As you may be aware, on 1 June 2017, the Government introduced the Treasury Laws Amendment (2017 Enterprise Incentives No. 2 Bill) 2017 ('the Bill') into the Commonwealth Parliament. This Bill has now passed the Senate and is expected to come into effect on 1 July 2018.
The Bill contains two major reforms to Australia's insolvency laws:
1. A new 'safe harbour' protecting directors from civil liability for seeking to restructure financially distressed companies; and
2. Restrictions on the enforcement of ipso facto clauses to facilitate restructurings.
I SAFE HARBOUR
The safe harbour provisions will apply where directors start developing one or more courses of action that is/are reasonably likely to lead to a better outcome for the company (rather than the appointment of an administrator or liquidator). Directors will not be liable for debts incurred directly or indirectly in connection with the course of action.
The safe harbour period is taken to start when the director starts to develop one or more courses of action after starting to suspect that the company may become or be insolvent.
While the directors will have the evidential burden of demonstrating the safe harbour provision is available, the director only needs to demonstrate a reasonable possibility that the safe harbour applies. The person bringing proceedings will, as per the Explanatory Memorandum, have to bear the legal burden to show on the balance of probabilities that the course of action being taken was not one reasonably likely to lead to a better outcome for the company.
a) What is a better outcome?
The Bill sets out an indicative but not exhaustive list of indicia that will be considered in determining whether a course of action is reasonably likely to lead to a better outcome. Such factors include whether the director:
• properly informed themselves about the company's financial position
• took steps to prevent misconduct by the company's officers and employees
• took appropriate steps to ensure the company keeps financial records
• obtained advice from a qualified entity and
• developed or implemented a plan to restructure the company to improve its financial position
b) When will safe harbour not be available?
Directors will not be able to utilise the safe harbour provisions where:
• Employee entitlements have not been paid when due and
• Tax obligations have not been fulfilled (ie.

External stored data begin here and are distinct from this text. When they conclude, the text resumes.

Estimates, from a fitted model

# ML-estimated band gap [electron volts]; ML-estimated average atomic volume [Å³ per atom]; ML-estimated thermal conductivity [W/(m K)]
neodymium bismuth tungsten oxide NdBiW$_{2}$O$_{9}$ = 3.3 14.1 1.32
neodymium scandium thallium telluride Nd$_{2}$Sc$_{2}$Tl$_{2}$Te$_{7}$ = 0.73 32 0.76
In$_{3}$Bi$_{4}$Ti$_{6}$Cs$_{3}$Se$_{24}$ = 1.0 29 0.415
orthorhombic K$_{0.75}$Rb$_{0.25}$LaCO$_{4}$ (No. 54) = 6.0 14.9 1.70
AgCu$_{2}$PO$_{0.04}$Se$_{3.96}$ = 1.4 22 0.64
indium tin sulfide In$_{0.01}$Sn$_{0.99}$S$_{2}$ = 2.2 23 4.23
Ge$_{2}$Bi$_{2}$S$_{5}$ = 1.1 24 0.87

Tax returns have not been filed)
II IPSO FACTO CLAUSES
An ipso facto clause creates a contractual right that allows one party to terminate or modify the operation of a contract upon the occurrence of an event, irrespective of the other party complying with their contractual obligations. The reforms aim to expand the scope for successful company restructures by placing a stay on the enforcement of such clauses.
Such reforms will have an effect in agreements taking place after 1 July 2018 – that is, ipso facto clauses in contracts entered into prior to commencement will remain enforceable. While directors should be cognisant of such reforms, the ramifications will remain to be seen for a while.
a) What is the period of the stay?
• In the context of an external administration, the stay period will commence from entry into administration until the administration ends.
• In the context of the appointment of a managing controller, the stay period will commence from appointment of the controller until their control of the company ends.
• In the context of an arrangement under Part 5.1 of the Corporations Act 2001 (Cth) ('the CA'), the stay period will commence from when an entity announces it will be making an application under s 411 of the CA for the purpose of avoiding being wound up in insolvency until either the:
- Application is withdrawn or the Court dismisses the application
- End of any arrangement approved as a result of the application under s 411 or
- The affairs of the body have been fully wound up following a resolution or order for the body to be wound up.
I hope the above summary of the Safe Harbour Law for Directors is helpful. As stated earlier this reform is likely to have significant impact on Credit Managers once the law becomes operational.